Emojis may not be as clear-cut as words, but the courts have long acknowledged that acceptance does not need to be couched in words. Courts have found that handshakes, head nods and even silence in exceptional circumstances can constitute contractual acceptance. when coupled with conduct that objectively signifies acceptance. Each individual case will naturally be determined based on its own facts and circumstances. However, with the Southwest case now extending the form that contractual acceptance may take to include emojis, parties should take care to ensure that their communications during contractual negotiations are clear and unambiguous, lest they run the risk of unintentionally conveying acceptance when they do not intend to do so.
Technology has moved and continues to move in the direction of alternative communication to words (emojis, memes, gifs) and so the legal system must move with it.
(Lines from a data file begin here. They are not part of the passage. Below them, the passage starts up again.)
Relaxed structures from a DFT study of interstitial He at the intrinsic stacking fault on (111) in InP (F-43m)

They can include metastable forms, forms that only their symmetry keeps from distorting, and reference structures, such as a clean host or a free molecule. Many lattices were held, and may come from another functional. Learned potentials proposed many of the starting structures, and made any amorphous part.

A periodic cell with the fault and a point defect at one site (1 He, 96 In and 96 P atoms), relaxed in r2SCAN:
193
Lattice="12.6145 -7.283 0 0 14.566 0 0 0 27.4822" pbc="T T T"
P 6.307 -3.642 2.565
P 10.513 -3.643 2.565
P 0.001 -0.001 2.566
P 4.206 -0.001 2.567
P 8.411 -0.001 2.566
P 2.104 3.64 2.567
P 6.307 3.64 2.567
P 10.512 3.64 2.565
P 0.001 7.281 2.565
P 4.206 7.282 2.566
P 8.41 7.281 2.565
P 2.103 10.924 2.565
In 8.41 -4.857 3.42
In 2.103 -1.215 3.424
In 6.308 -1.215 3.424
In 10.513 -1.215 3.423
In 0.001 2.426 3.424
In 4.206 2.427 3.426
In 8.41 2.426 3.424
In 2.104 6.068 3.424
In 6.308 6.068 3.424
In 10.513 6.068 3.423
In 0.001 9.709 3.42
In 4.205 9.71 3.423
P 6.307 -1.216 6
P 10.513 -1.218 5.998
P 0.001 2.424 6
P 4.205 2.424 6.002
P 8.409 2.424 6
P 2.103 6.066 6
P 6.306 6.066 6
P 10.511 6.065 5.998
P 0 9.708 5.994
P 4.205 9.709 5.999
P 8.409 9.708 5.994
P 2.102 13.35 6
In 8.41 -2.432 6.853
In 2.103 1.211 6.861
In 6.307 1.211 6.861
In 10.513 1.211 6.853
In 0.001 4.852 6.858
In 4.205 4.852 6.861
In 8.409 4.852 6.857
In 2.102 8.495 6.853
In 6.308 8.495 6.853
In 10.511 8.494 6.853
In 0 12.134 6.853
In 4.205 12.137 6.858
P 8.41 -2.433 9.427
P 2.102 1.211 9.437
P 6.305 1.212 9.437
P 10.514 1.212 9.427
P 0 4.852 9.433
P 4.204 4.851 9.437
P 8.408 4.852 9.433
P 12.613 4.85 9.427
P 2.099 8.497 9.427
P 6.309 8.496 9.427
P 10.508 8.495 9.427
P 4.204 12.137 9.433
In 10.512 -3.645 10.293
In 4.204 -0.004 10.305
In 8.412 -0.005 10.282
In 2.101 3.639 10.304
In 6.308 3.64 10.304
In 10.511 3.638 10.293
In 0 7.28 10.293
In 4.204 7.285 10.281
In 8.408 7.28 10.293
In 12.61 7.278 10.282
In 2.101 10.923 10.293
In 6.307 10.923 10.293
P 6.307 -3.637 12.874
P 10.514 -3.647 12.874
P 4.203 0.007 12.885
P 8.432 -0.016 12.862
P 2.106 3.638 12.885
P 6.3 3.638 12.885
P 10.506 3.636 12.874
P 0.004 7.281 12.874
P 4.202 7.312 12.861
P 8.402 7.281 12.874
P 12.587 7.268 12.862
P 2.098 10.93 12.874
In 4.203 -2.423 13.734
In 8.414 -2.436 13.739
In 2.063 1.192 13.727
In 6.343 1.192 13.726
In 10.519 1.211 13.739
In 12.606 4.848 13.739
In 0.002 4.852 13.734
In 4.203 4.899 13.725
In 8.404 4.852 13.734
In 2.097 8.505 13.738
In 6.308 8.505 13.738
In 10.5 8.494 13.739
He 4.202 2.427 14.938
P 4.203 -2.428 16.316
P 8.412 -2.43 16.319
P 12.612 -2.426 16.316
P 2.075 1.199 16.32
P 6.331 1.199 16.32
P 10.514 1.212 16.319
P 4.203 4.885 16.319
P 8.409 4.857 16.316
P 12.608 4.853 16.319
P 2.1 8.503 16.319
P 6.305 8.502 16.319
P 10.506 8.495 16.319
In 6.307 -3.637 17.175
In 10.514 -3.643 17.175
In 4.204 0.002 17.164
In 8.422 -0.008 17.186
In 2.103 3.641 17.164
In 6.304 3.641 17.164
In 10.508 3.639 17.175
In 0.002 7.283 17.175
In 4.203 7.299 17.186
In 8.404 7.283 17.175
In 12.599 7.275 17.187
In 2.1 10.929 17.175
P 6.306 -3.638 19.75
P 4.204 0.004 19.742
P 2.102 3.644 19.741
P 6.305 3.643 19.741
P 0 7.285 19.75
P 8.407 7.285 19.75
P 2.101 10.928 19.75
P 10.512 -3.64 19.75
P 8.413 0 19.758
P 10.509 3.643 19.75
P 4.203 7.29 19.758
P 12.608 7.283 19.758
In 8.408 -4.853 20.607
In 2.103 -1.21 20.606
In 6.305 -1.21 20.606
In 10.515 -1.214 20.612
In 0.001 2.431 20.606
In 4.204 2.43 20.602
In 8.406 2.431 20.606
In 12.613 2.43 20.607
In 2.102 6.07 20.606
In 6.306 6.069 20.605
In 10.507 6.069 20.612
In 4.203 9.718 20.612
P 8.408 -4.852 23.182
P 2.102 -1.21 23.181
P 6.306 -1.21 23.182
P 10.513 -1.212 23.186
P -0.001 2.431 23.181
P 4.204 2.43 23.178
P 8.408 2.431 23.182
P 12.613 2.431 23.182
P 2.102 6.071 23.181
P 6.306 6.071 23.181
P 10.509 6.071 23.186
P 4.204 9.715 23.186
In 10.511 -6.066 24.039
In 4.204 -2.423 24.041
In 8.408 -2.424 24.039
In 2.102 1.217 24.039
In 6.306 1.217 24.039
In 10.511 1.217 24.039
In 0.001 4.857 24.042
In 4.204 4.857 24.039
In 8.407 4.857 24.042
In 2.101 8.499 24.039
In 6.306 8.499 24.039
In -0.001 12.141 24.039
P 10.512 -6.068 26.615
P 4.205 -2.426 26.616
P 8.409 -2.427 26.615
P 2.103 1.215 26.614
P 6.307 1.215 26.615
P 10.512 1.214 26.615
P 0.001 4.856 26.616
P 4.205 4.856 26.614
P 8.409 4.856 26.616
P 2.102 8.498 26.615
P 6.307 8.497 26.614
P 0 12.139 26.615
In 6.307 -3.641 27.472
In 10.512 -3.641 27.472
In 0 0.001 27.472
In 4.205 0.002 27.473
In 8.409 0.001 27.472
In 2.103 3.642 27.474
In 6.307 3.642 27.473
In 10.512 3.642 27.472
In 0 7.284 27.472
In 4.205 7.284 27.472
In 8.41 7.284 27.472
In 2.103 10.926 27.472

A periodic cell with the fault and a point defect at one site (1 He, 96 In and 96 P atoms), relaxed in r2SCAN:
193
Lattice="12.6145 -7.283 0 0 14.566 0 0 0 27.4822" pbc="T T T"
P 10.5 -3.636 2.554
P 4.205 -0.001 2.557
P 8.408 0 2.565
P 12.613 -0.001 2.565
P 2.101 3.642 2.557
P 6.316 3.647 2.554
P 10.512 3.641 2.566
P 4.204 7.282 2.566
P 8.409 7.283 2.565
P 12.612 7.282 2.557
P 2.101 10.912 2.554
P 6.305 10.924 2.565
In 12.603 -4.849 3.396
In 6.305 -1.214 3.422
In 10.51 -1.213 3.423
In 4.215 2.433 3.396
In 8.41 2.428 3.423
In 12.613 2.426 3.423
In 2.101 6.068 3.422
In 6.307 6.07 3.423
In 10.512 6.07 3.422
In 4.204 9.709 3.423
In 8.407 9.711 3.423
In 2.101 13.339 3.397
P 12.595 -4.847 5.965
P 6.307 -1.216 5.998
P 10.511 -1.215 5.999
P 4.222 2.436 5.964
P 8.409 2.426 5.999
P 2.101 6.068 5.998
P 6.306 6.067 5.999
P 10.511 6.067 5.998
P -0.001 9.708 5.998
P 4.204 9.708 5.999
P 8.408 9.709 5.998
P 2.102 13.33 5.965
In 2.102 1.213 6.733
In 8.409 -2.43 6.857
In 6.306 1.212 6.854
In 10.511 1.212 6.857
In 0 4.853 6.855
In 4.203 4.853 6.854
In 8.408 4.853 6.858
In 2.102 8.495 6.858
In 6.307 8.495 6.857
In 10.511 8.495 6.854
In -0.001 12.137 6.854
In 4.204 12.137 6.855
P 2.101 1.212 9.274
P 8.411 -2.432 9.432
P 6.306 1.211 9.431
P 10.511 1.211 9.431
P -0.001 4.852 9.431
P 4.204 4.853 9.431
P 8.408 4.852 9.432
P 2.102 8.496 9.432
P 6.307 8.494 9.432
P 10.511 8.494 9.43
P 0 12.135 9.429
P 4.204 12.136 9.431
In 10.513 -3.645 10.298
In 0.014 0.005 10.268
In 4.189 0.006 10.27
In 8.409 -0.004 10.294
In 2.102 3.622 10.27
In 6.306 3.638 10.298
In 10.511 3.639 10.294
In 0 7.281 10.294
In 4.203 7.281 10.294
In 8.409 7.28 10.294
In 2.101 10.923 10.299
In 6.308 10.922 10.294
He 2.096 1.207 11.639
P 10.518 -3.648 12.88
P 0.016 0.008 12.892
P 4.185 0.01 12.894
P 8.409 -0.005 12.874
P 2.102 3.616 12.894
P 6.3 3.636 12.88
P 10.509 3.637 12.875
P 0 7.282 12.874
P 4.202 7.282 12.874
P 8.406 7.279 12.875
P 2.1 10.93 12.88
P 6.307 10.921 12.875
In 4.21 -2.42 13.731
In 8.413 -2.434 13.732
In 6.301 1.201 13.731
In 10.511 1.21 13.733
In 0.011 4.853 13.731
In 4.192 4.853 13.732
In 8.404 4.85 13.733
In 12.606 4.863 13.732
In 2.101 8.501 13.732
In 6.305 8.494 13.734
In 10.515 8.483 13.732
In 2.101 1.21 13.933
P 8.41 -2.43 16.315
P 6.309 1.212 16.317
P 10.511 1.213 16.315
P -0.001 4.856 16.317
P 4.205 4.856 16.317
P 8.408 4.853 16.315
P 12.613 4.853 16.317
P 2.102 8.497 16.315
P 6.307 8.496 16.316
P 10.51 8.495 16.317
P 4.205 12.136 16.317
P 2.102 1.214 16.466
In 6.309 -3.643 17.173
In 10.512 -3.643 17.174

Certainly, the business world has. Long gone are the days where contracts were a “long song and dance” to use the local parlance with many modern-day contracts now being made and modified on our mobile phones or tablets. They are being executed by parties who may be on opposite sides of the world or who may have never even met. The speed and convenience of our new era of communication clearly comes fraught with legal minefields. Contracting parties need to be acutely aware that texts, emails, tweets, all of these different forms of communication can have contractual implications. It should not be taken for granted that the informality of these forms of communication immunise the parties from being contracts. So watch what you 👍🏼, it may cost more than you think.